So I kneel and weep myself into a stupor at the end of every hard day for six

years then rise at last when I can cry no more to call a gardner. A man who lives in my neighbourhood has a few ideas on what could be done to make the mess we call our garden liveable again. He sounds like he could know what he is doing and is only asking for R900 (about $118 US) for a complete overhaul of the whole story, so I take my chances and knight him my guide down his suggested path back home. He promises me that the exercise would be transformational, painless and done in no time- two days tops to be exact, he says. I begin to shuffle my feet forward and in no time am on a way home.

He brings in two “workers” he will be supervising to ensure that the work really will be done in two days. The garden looks splendind by sunset and the grimace on our parents’ house caused by its grief over the passing of its owners, the lovely and happy black couple with three young girls, begins to fade. Even still,  much needs to be done before home begins to look at least aesthetically familiar to me again and the gardner-man promises that another R150 (a mere $19,25) would help steer me onto the path home. They would clean the decaying roof and packed up gutters up for us for that price. Seems fair. Why not? So I merrily trudge forth down the path home.

Day two ends and I am beginning to feel more like an upstanding member of my neighbourhood, one who cares enough for herself to look like everyone else around her. We all know that closets are for secrets and they do not need to be tidied for anyone. Gardens however are the window to the soul of the family and no one tries to say a hearty “hello” to a neighbour whose window is still covered with the black ash dressing of mourning, just incase misery might just want company that day. “You will need to pay another R700 ($  ) to have the garden refuse removed from your front yard, ” says my miracle-working gardner friend. Reasonable as that may be, I am a good couple of hundreds short of even beginning to imagine being able to afford that money, so I explain my situation. The aim here is not to swindle anything out of anyone but to see if there is another agreeable way I could reach home before dark. At last we agree on another R150 ($19)- because that is what I actually have left- and a creative compromise.

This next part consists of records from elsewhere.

Q: What does ML-r²SCAN+rVV10 give for tetragonal BaVSe (space group P4/nmm, No. 129)?
A: The Drude plasma frequency is 1.88 eV.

Q: What does ML-r2SCAN with HSE06's shift give for amorphous Ta86Si11Mo3 oxide (remark: a learned potential made the glass; this method failed a lab check)?
A: The predicted Tauc gap is 4.63 eV.

Task: estimate the ML-r2SCAN with HSE06's shift result for amorphous hafnium titanium zirconium aluminum oxide (Ti/(Hf+Ti+Zr+Al) = 0.14, Zr/(Hf+Ti+Zr+Al) = 0.09, Al/(Hf+Ti+Zr+Al) = 0.06) (remark: a learned potential made the glass; this method failed a lab check).
Answer: predicted Tauc gap 4.37 eV

Q: What does ML-DFT-r2SCAN give for hexagonal PtTi2 (P6_3/mmc, no. 194)?
A: The phonon-limited resistivity at 300 K is 76 μΩ cm.

Task: estimate the ML-r2SCAN+rVV10 with HSE06 band edges result for the MnSe (100)/Te (10-10) interface.
Answer: valence offset (film less substrate) -0.11 eV

Task: estimate the ML-r2SCAN+rVV10 result for Sr3In2S6 (C2/m).
Answer: hole mass 1.28 m_e

Q: What does ML-DFT-r2SCAN give for largely disordered SrTa on amorphous Al2O3 with 7 O/nm² between them (remark: a learned potential made the glass)?
A: The unrelaxed work of separation is 2.46 J/m².

Q: What does ML-DFT-r2SCAN give for tetragonal Y2AuCu2 (P4/mbm, no. 127)?
A: The plasma frequency is 4.22 eV.

Task: estimate the ML-DFT-r2SCAN result for tetragonal LaYSb2O8 (I-4, no. 82).
Answer: hole mass 5.5 m_e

# Predictions of a model fitted to DFT for materials that may not exist (not first-principles results)

Formula & Space group & Case & Method & Remark & Result \\
\hline
MnYCe2N2 & P63/mmc & neutral N vacancy, N-rich & ML-DFT (LDA) & - & ΔE$_{f}$ 4.01 eV \\
glassy La-doped ZrO$_{2}$ (14 cation % La) & - & - & ML-r2SCAN+rVV10 & a learned potential made the glass & Young's modulus (Y) 129 GPa \\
{"compound": "ordered Na2Cd5.5Hg5.5Se10O2", "space_group": "I-4", "method": "ML-r2SCAN+rVV10", "predicted band gap [eV]": 0.1}
{"compound": "europium disilicide/silicon (111) contact, with Al segregated at the interface", "method": "ML-r2SCAN with HSE06 band edges", "remark": "this method failed a lab check", "electron barrier [eV]": 0.6}
{"compound": "GeNbTe4", "space_group": "Cmc21", "method": "ML-HSE06", "predicted band gap [eV]": 0.1}
{"compound": "NiGe(SiO3)2", "space_group": "Pc", "method": "ML-r²SCAN", "formation energy [eV per atom]": -2.2}
{"compound": "MgNbGa4O", "space_group": "Pmmn", "system": "neutral v_O center, O-rich conditions", "method": "ML-r²SCAN", "formation energy [eV]": 4.8}
{"compound": "amorphous TiO2–Ta2O5–CaO–Y2O3 (84.9 mol% TiO2, 4.8 mol% Ta2O5, 7.5 mol% CaO, 2.7 mol% Y2O3)", "method": "ML-r2SCAN with HSE06's shift", "remark": "a learned potential made the glass; this method failed a lab check", "predicted Tauc gap [eV]": 4.1}
{"compound": "Cu3Se2Cl", "space_group": "Cc", "method": "ML-HSE06", "predicted band gap [eV]": 0.0}
{"compound": "Cr2TiO7", "space_group": "C2", "method": "ML-r2SCAN+U", "plasma frequency [eV]": 0.6}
Output of a DFT surrogate for real and hypothetical materials

We ran ML-r2SCAN meta-GGA on melt-quenched amorphous In0.53P0.47O1.97 (remark: a learned potential made the glass) and found that its εs is 9.7.

When melt-quenched amorphous hafnium aluminum oxynitride (Al/(Hf+Al) = 0.06, N/(N+O) = 0.64) is calculated with ML-r2SCAN meta-GGA (remark: a learned potential made the glass), the εs is 25.2.

When melt-quenched amorphous silicon yttrium oxynitride (Y/(Si+Y) = 0.06, N/(N+O) = 0.11) is calculated with ML-r2SCAN meta-GGA (remark: a learned potential made the glass), the εs is 4.88.

We ran ML-r2SCAN meta-GGA on melt-quenched amorphous Ge0.9K0.1O1.85 (remark: a learned potential made the glass) and found that its εs is 6.51.

We ran ML-r2SCAN meta-GGA on melt-quenched amorphous Se0.39Si0.28Te0.21Sb0.12 (remark: a learned potential made the glass) and found that its εs is 10.0.

When melt-quenched amorphous phosphorus aluminum oxynitride (Al/(P+Al) = 0.49, N/(N+O) = 0.11) is calculated with ML-r2SCAN meta-GGA (remark: a learned potential made the glass), the εs is 5.73.

When non-crystalline 26.8Al₂O₃–38SiO₂–14.1B₂O₃–21.1SrO (mol%) is calculated with ML-r2SCAN meta-GGA (remark: a learned potential made the glass), the εs is 6.55.

We ran ML-r2SCAN meta-GGA on melt-quenched amorphous titanium hafnium aluminum oxynitride (Hf/(Ti+Hf+Al) = 0.29, Al/(Ti+Hf+Al) = 0.28, N/(N+O) = 0.08) (remark: a learned potential made the glass) and found that its εs is 20.2.

We ran ML-r2SCAN meta-GGA on melt-quenched amorphous Hf0.6La0.35Sr0.05O1.78 (remark: a learned potential made the glass) and found that its εs is 20.8.

When melt-quenched amorphous Te0.43Ga0.41As0.16 is calculated with ML-r2SCAN meta-GGA (remark: a learned potential made the glass), the εs is 16.5.

When amorphous Hf72Zr14Ta9Si5 oxide is calculated with ML-r2SCAN meta-GGA (remark: a learned potential made the glass), the εs is 18.9.

When melt-quenched amorphous Ta0.59Ti0.23Nb0.18O2.38 is calculated with ML-r2SCAN meta-GGA (remark: a learned potential made the glass), the εs is 21.8.

When melt-quenched amorphous Ga0.53Hf0.29B0.18O1.65 is calculated with ML-r2SCAN meta-GGA (remark: a learned potential made the glass), the εs is 12.0.

We ran ML-r2SCAN meta-GGA on amorphous Si54H35N11 at 2.117 g/cm³ (remark: a learned potential made the glass) and found that its εs is 10.9.

When melt-quenched amorphous Ti0.39Hf0.29Zr0.26B0.06O1.97 is calculated with ML-r2SCAN meta-GGA (remark: a learned potential made the glass), the εs is 22.6.

We ran ML-r2SCAN meta-GGA on amorphous As80Sc20 oxide (remark: a learned potential made the glass) and found that its εs is 9.3.

We ran ML-r2SCAN meta-GGA on melt-quenched amorphous hafnium silicon oxynitride (Si/(Hf+Si) = 0.26, N/(N+O) = 0.49) (remark: a learned potential made the glass) and found that its εs is 19.4.

We ran ML-r2SCAN meta-GGA on amorphous Al45Te27Zr21Nb7 oxide (remark: a learned potential made the glass) and found that its εs is 14.5.

When amorphous Al91Co5P4 oxide is calculated with ML-r2SCAN meta-GGA (remark: a learned potential made the glass), the εs is 8.4.

When melt-quenched amorphous silicon titanium boron oxynitride (Ti/(Si+Ti+B) = 0.25, B/(Si+Ti+B) = 0.03, N/(N+O) = 0.58) is calculated with ML-r2SCAN meta-GGA (remark: a learned potential made the glass), the εs is 10.3.

When melt-quenched amorphous Ge0.86Hf0.14Ox is calculated with ML-r2SCAN meta-GGA (remark: a learned potential made the glass), the εs is 7.08.

We ran ML-r2SCAN meta-GGA on melt-quenched amorphous Ba0.43As0.3Si0.27 (remark: a learned potential made the glass) and found that its εs is 17.1.

When melt-quenched amorphous Ti0.74Ba0.2Nb0.06O1.83 is calculated with ML-r2SCAN meta-GGA (remark: a learned potential made the glass), the εs is 24.5.

We ran ML-r2SCAN meta-GGA on melt-quenched amorphous InGaZnOx (In:Ga:Zn = 77:16:7) (remark: a learned potential made the glass) and found that its εs is 15.4.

Estimates, from a fitted model

# ML-estimated bandgap [electron volts]; ML-estimated Debye θ [kelvins]; ML-estimated modulus of compression [GPa]; ML-estimated hardness H [GPa]
ScAg(WO4)2 = 3.26, 332, 130, 5.8
CsEuSnS4 = 1.71, 172, 23.8, 1.78
Sr7Ni2P6 = 0.64, 284, 51, 3.90
Rb0.85Cs0.15H = 4.53, 177, 10.4, 0.84
ErGa3S6 = 2.82, 286, 53, 3.94
LiY3GeS6.65O0.35 = 2.85, 332, 71, 4.88
Rb4P3S12O3 = 3.21, 192, 12.8, 1.18
Mg2.7Zn0.3P2 = 1.94, 449, 62, 4.36
Rb2PdCl4 [P4/mmm] = 1.96, 162, 13.5, 0.74
Ir2TeS4 = 0.90, 289, 107, 6.0
BaAg2S4Si = 2.40, 223, 49.6, 1.98
Cu0.2Li1.8S = 3.42, 518, 45.5, 2.55
ZnGeP1.96Pd0.04 = 1.92, 427, 80, 10.8
KHgBr3 = 3.10, 126, 17.2, 0.339
Sr2H3BrO6 = 4.73, 326, 45.7, 2.27
ScHSe = 1.61, 443, 89, 5.2
GeHgRb2Se4 = 2.20, 146, 19.7, 0.97
Tb3Sc2S7 = 1.93, 318, 87, 3.69
Ga0.9Y0.1N = 3.19, 562, 178, 14.8
BaY3AgS6 = 2.30, 277, 65, 3.30
Ag2HgGeSe4 = 0.95, 163, 47.0, 1.21
Gd2TiCuO6 = 1.95, 416, 155, 9.5
KNaSnF5.7Cl0.3 = 5.99, 264, 26.9, 1.10
V5O4 = 0.06, 565, 187, 10.5
CdRh2Se4 = 0.97, 220, 96, 3.17
KCdAsS3 [C2/c] = 2.49, 199, 22.4, 1.06
LiVCoO4 = 2.14, 520, 100, 6.1
Lu0.74Nd0.26VO4 = 3.60, 399, 133, 6.9
In3NaTe5 = 1.39, 140, 19.9, 1.35
Ba3Ag2(GeS4)2 = 2.72, 238, 43.7, 2.19
BaCeP2 = 0.79, 255, 57, 3.79
Cs11Tl6Br14.5Cl14.5 = 2.38, 111, 11.5, 0.52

V4GaAgO12 (space group P-1) exhibits an ML-estimated volume per atom of 14.33 Å^3.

Values estimated by a neural network for possibly hypothetical materials (not calculations).

Crystal & Symmetry & Method & Average electron effective mass [m0] \\
\hline
orthorhombic SrBiSe$_2$Br$_6$F$_{11}$ & Pmn2$_1$ & ML-r²SCAN+rVV10 & 2.51 \\
tetragonal Cs$_2$CaZr(C$_2$O$_4$)$_4$·8H$_2$O & I-4 & ML-r²SCAN+rVV10 & 12.5 \\
monoclinic Y$_2$MoO$_6$ & - & ML-DFT (r2SCAN) & 9.0 \\
monoclinic MgWS$_2$O$_2$ & P2/c & ML-DFT (r2SCAN) & 1.04 \\
triclinic Tl$_2$Ag$_2$TiSe$_4$ & P-1 & ML-r²SCAN+rVV10 & 1.75 \\
KRaSiHCO5 & Pmm2 & ML-DFT (r2SCAN) & 0.63 \\
triclinic C$_6$H$_{12}$N$_2$O$_2$Se & P-1 & ML-r²SCAN+rVV10 & 4.4 \\
Rb3RuF6 & P-1 & ML-DFT (r2SCAN) & 29 \\
H4Si2C2OF2 & P21 & ML-r²SCAN+rVV10 & 0.77 \\
Li3(CO3)Cl & P2/c & ML-DFT (r2SCAN) & 0.89 \\
Sr2La2MgTi3O12 & P21/c & ML-DFT (r2SCAN) & 0.92 \\
tetragonal ordered Rb$_{0.5}$Cs$_{0.5}$Cl$_2$ & I4/mcm & ML-r²SCAN+rVV10 & 2.54 \\
orthorhombic K$_2$SbCu$_3$O$_6$ & Pnma & ML-DFT (r2SCAN) & 3.8 \\
triclinic C$_6$H$_8$O$_2$N$_3$Cl & P-1 & ML-DFT (r2SCAN) & 5.9 \\
triclinic K$_3$Y$_{15}$Hf$_3$Mn$_2$Sn$_4$S$_{37}$ & P-1 & ML-DFT (r2SCAN) & 3.3 \\
monoclinic Sr2Nd3ErTe8 & Cc & ML-r²SCAN+rVV10 & 0.56 \\
hexagonal FrMnBr$_3$ & P6$_3$/mmc & ML-r²SCAN+U+rVV10 & 2.63 \\
La4O4Te2S & Amm2 & ML-DFT (r2SCAN) & 0.29 \\
Cs5Rb5Ni2O2F10 & P-3m1 & ML-r²SCAN+U & 7.0 \\
monoclinic C$_{16}$H$_{14}$N$_2$O & P2$_1$/m & ML-DFT (r2SCAN) & 5.1 \\
rhombohedral Rb$_2$Mn$_5$Tl$_3$Cu$_5$S$_{10}$ & R-3m & ML-DFT (r2SCAN) & 1.06 \\
tetragonal Tl$_2$Zn$_3$Se$_4$ & P-4m2 & ML-r²SCAN+rVV10 & 0.30 \\
rhombohedral ZrFeH$_6$ & R-3m & ML-DFT (r2SCAN) & 0.84 \\
YNb7O19 & R-3 & ML-DFT (r2SCAN) & 1.92 \\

Properties predicted by machine learning for known or invented materials.

With ML-hybrid DFT (HSE06), we obtain for La2SiO5 [C2/c] an average volume per atom of 15.9 Å³/atom.

With ML-r2SCAN+rVV10, we obtain for NaBiS2 [I4_1/amd] an average volume per atom of 23.6 Å³/atom.

Calculations on TiGeSe [P4/ncc] with ML-r2SCAN+D4 yield an average volume per atom of 17.1 Å³/atom.

Calculations on Ag2Al2Se3O [P-3c1] with ML-hybrid DFT (HSE06) yield an average volume per atom of 20.9 Å³/atom.

Calculations on GdRhZn [P-62m] with ML-r2SCAN+rVV10 yield an average volume per atom of 18.8 Å³/atom.

With ML-r2SCAN+rVV10, we obtain for SrLaGd [I4/mmm] an average volume per atom of 40.4 Å³/atom.

Calculations on TlTaSeBr4 [C2] with ML-r2SCAN+rVV10 yield an average volume per atom of 30.3 Å³/atom.

With ML-DFT (r2SCAN), we obtain for CaFeCoP2 [P4/nmm] an average volume per atom of 14.4 Å³/atom.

compound; space group; system; theory; remark; (1+/0) charge transition level above the VBM [eV]
magnesium pyroarsenate; P21/c; Mg-on-As antisite defect; ML-HSE06; further charges may be stable; 1.69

Crystal	Symmetry	Functional	Electron effective mass [m_0]
RbTaV2O8	I-4m2	ML-r²SCAN+U	1.04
Surrogate-model predictions for known or invented materials.

With ML-DFT (r2SCAN), we obtain for BiB3S6 (space group P-1) (remark: without LO-TO splitting) a highest Γ-point phonon frequency of 956 cm^-1. With ML-DFT (r2SCAN), we obtain for the a-SiO₂/a-HfO₂ interface with B–Lu oxide interlayer (cation ratio 75:25) (remark: a learned potential made the glass; this method failed a lab check; the HfO2 is largely crystalline) a change in threshold voltage of -0.185 V. With ML-DFT (r2SCAN), we obtain for the SiGe(110)–TaSi₂ interface an interfacial energy per unit area (γ_int) of 1.62 J/m². With ML-hybrid DFT (HSE06), we obtain for the (100) facet of CuCrP₂Se₆ (space group #13) (from the bulk band edges) an ionization potential of 5.93 eV. With ML-DFT (r2SCAN), we obtain for Ba₂Sb₃ (space group #127) a B_0 of 33.4 GPa. With ML-DFT (r2SCAN), we obtain for LaHg3 (space group P63/mmc) a Drude plasma frequency of 4.54 eV. Calculations on YPtCrO₆ (space group #163) with ML-DFT (r2SCAN) yield a shear modulus of 64 GPa. With ML-DFT (r2SCAN), we obtain for Ni4B3 on AlN(10-10) an interfacial energy per unit area (γ_int) of 2.17 J/m². Calculations on Pt(001) deposited on fluorite-type PbF₂(111) with ML-r2SCAN+rVV10 with HSE06 band edges yield an n-type SBH of 3.21 eV. With ML-r2SCAN and r2SCAN+rVV10, we obtain for ordered Mg₀.₇₅Zn₀.₂₅Te (space group #5) an ε_∞ of 5.61. Calculations on Pt₃Si₄ (space group #12) with ML-DFT (r2SCAN) yield a B_0 of 175 GPa. With ML-RPBE, we obtain for the (010) surface of Yb5Zn4Pt6Rh (space group Pmn21) a RPBE adsorption energy of O of -0.49 eV. With ML-r2SCAN+rVV10 with HSE06 band edges, we obtain for P63/mmc MoSe2(0001) on P42/nmc HfO2(001) a valence band lineup (film measured from the substrate) of 3.57 eV. With ML-DFT (r2SCAN), we obtain for a dilute Pt dopant in Ir (space group #225) an E_sol relative to the pure solute element of 0.26 eV. Calculations on the Mo–Y antisite pair in Y₂MoO₆ (space group #176) (charge: 0) with ML-DFT (r2SCAN) yield a ΔE for site exchange of a nearby atom pair of 3.02 eV. With ML-r2SCAN+rVV10, we obtain for the 1L-ZrNCl/Ag(111) interface an ideal work of separation (unrelaxed) of 0.42 J/m².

Properties predicted by machine learning for possibly hypothetical materials (not first-principles results).

* brownmillerite-type Al$_{2}$Ca$_{2}$O$_{5}$: ML-r²SCAN frequency of the uppermost LO branch as q → 0 885 1/cm
* monoclinic CoP$_{3}$O$_{9}$ in P2$_{1}$: ML-r²SCAN frequency of the uppermost LO branch as q → 0 1319 1/cm
* monoclinic ZrHf$_{2}$Zn$_{3}$N$_{6}$ in C2/m: ML-r²SCAN frequency of the uppermost LO branch as q → 0 727 1/cm
* rhombohedral HgN$_{2}$O$_{6}$ in R$\bar{3}$: ML-r²SCAN frequency of the uppermost LO branch as q → 0 1500 1/cm
* monoclinic Ga$_{2}$AsO$_{4}$Cl in P2$_{1}$/m: ML-r2SCAN+U frequency of the uppermost LO branch as q → 0 883 1/cm
* FrHoCl4 in P2/c: ML-r2SCAN+rVV10 frequency of the uppermost LO branch as q → 0 308 1/cm
* orthorhombic ZnCa$_{2}$F$_{6}$ in Cmce: ML-r²SCAN frequency of the uppermost LO branch as q → 0 526 1/cm
* monoclinic TiNiTl$_{2}$O$_{6}$ in C2/m: ML-r2SCAN+U frequency of the uppermost LO branch as q → 0 697 1/cm
* monoclinic SnBe$_{2}$SiP$_{4}$ in C2/c: ML-r²SCAN frequency of the uppermost LO branch as q → 0 614 1/cm
* Co(SeO₄)F in No. 2: ML-r2SCAN+U frequency of the uppermost LO branch as q → 0 967 1/cm
* monoclinic CaNaBO$_{3}$ in P2$_{1}$/c: ML-r²SCAN frequency of the uppermost LO branch as q → 0 1400 1/cm
* Ca2GaRuO6 in P21/c: ML-r²SCAN frequency of the uppermost LO branch as q → 0 749 1/cm
* monoclinic MgH$_{2}$C$_{4}$O$_{4}$ in C2/c: ML-r²SCAN frequency of the uppermost LO branch as q → 0 3440 1/cm
* monoclinic Co$_{3}$Fe$_{2}$Sc$_{3}$O$_{14}$ in Cm: ML-r2SCAN+U frequency of the uppermost LO branch as q → 0 737 1/cm
* orthorhombic AuLaOS in Cmme: ML-r²SCAN frequency of the uppermost LO branch as q → 0 518 1/cm
* rhombohedral Be$_{3}$Si$_{2}$O$_{7}$ in R32: ML-r²SCAN frequency of the uppermost LO branch as q → 0 1236 1/cm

Estimates, from a fitted model

Columns: ML-estimated average atomic volume [Å^3]; ML-estimated incompressibility [gigapascals]; ML-estimated modulus of rigidity [GPa]; ML-estimated formation energy [eV/atom]; ML-estimated polycrystalline Young's modulus [GPa]
C7H13FN2O5 8.60 16.2 8.6 -0.53 22
KBa4GaC4O4 19.79 50 20.6 -1.6 53
Ba2.85In2O6Sr0.15 17.24 98 38.8 -2.5 100
Mn2SnMo 15.47 108 61 -0.09 160
ScRh2Sn 16.13 170 68 -1.0 180
Sr3Te2 36.6 33.2 18.1 -1.5 46
Cr2Te3O12 11.75 128 82 -1.5 200
Cs2.88Rb0.12BiAs4PbO14 18.49 39.8 20.0 -1.7 51
Na0.85K0.15C2O3N4H9Ni 9.54 23.4 13.0 -0.64 33
FeH12Ru2Na6Br6O12 14.13 27.7 12.9 -1.3 33
SrCaP2O7 13.26 72 37.6 -3.1 90
Pb2Br2O 27.6 22.9 10.0 -1.1 26
NaTlC4N4 19.91 11.3 4.85 0.21 12
LiTbW2O8 12.27 117 43.0 -2.7 110
HfFe5.52Co0.48Al6 13.37 162 87 -0.38 220
Y2Sc6Ni14B5C8 11.43 178 73 -0.55 190
Ge17H13 17.70 23.8 19.0 0.12 47
PdSbS2F6 17.31 15.5 7.9 -1.6 20
MnCa2Al0.7Ga0.3O5 (Pnma, orthorhombic) 12.16 134 58 -2.9 150
Au0.02Ir0.98P2 15.09 216 134 -0.71 320
ErH5NCl5O3 16.09 15.3 7.4 -1.2 19
BaZn0.04Cd1.96As2 26.9 49.3 29.1 -0.72 71
CuB5H4BrClO 13.15 17.4 8.8 -0.54 23
Ag3ScBr6 (P-31c) 27.5 22.8 7.3 -1.1 20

Estimates, from a fitted model

# ML-estimated average volume per atom [Å³]; ML-estimated fusion temperature [kelvins]; ML-estimated thermal conductivity λ [W m⁻¹ K⁻¹]
K₂TeH₆O₁₀: 11.94, 547, 1.02
BaSe₃O₆: 16.67, 847, 1.35
BiO₈TlW₂: 14.41, 1209, 1.25
cesium europium sulfide (CsEu₃S₁₀): 24.5, 1152, 1.43
CaW₀.₈₇S₀.₁₃O₄: 12.96, 1672, 2.92
BaAgSbSe₃: 28.3, 1032, 0.437
KAl(NH₂)₄: 10.06, 646, 2.06
sodium iridium oxide (Na₈IrO₆): 13.20, 1153, 3.16
bismuth barium fluoride (Bi₂BaF₁₂): 15.40, 612, 0.97
Rh3(SrS)2: 20.0, 1587, 12.0
SrEr₂Si₃O₁₀: 12.85, 1895, 2.11
BrF₃LiSb (I4̄2m, no. 121): 18.17, 558, 0.79
scandium yttrium antimonide (ScY₃Sb₅): 26.2, 1787, 11.2
LuGeAu₀.₉₅Mn₀.₀₅: 19.68, 1578, 2.55
Ba2Cu3V4: 21.0, 1016, 3.66
CdH4C3SClO3: 12.72, 541, 1.34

The refuse would be gone by ten the next morning and what is remaining would be buried on soil to make compost.

Day three: it is now 13h37 or 01:37 pm. There is a ridiculously large pile of refuse portruding through the fine picture that was to be my renewed and beautiful front yard and no hope of getting it off and out for good before the Easter weekend. About twenty minutes ago, I politely told my miracle-working gardner friend that though he’s led me astray, I would take it upon myself to find my own way back to the path home, thank you very much. He had sent one of his “workers” to wait for the refuse truck which subsequently never arrived. Poor man had spent the entire morning waiting just as I had. At the end of this tideous wait, his employer offers him R70/$9 to move tens of kilograms of refuse from one corner of my garden to the next. After miracle garden man abruptly leaves, his worker tries to strike a private deal for himself with me: he would work for me if I would negotiate with him directly. He and the other worker had been paid R150/$19 for two days of very hard manual work. I am frozen in my tracks as I realize that this path, this detour was not how I had planned to get back home.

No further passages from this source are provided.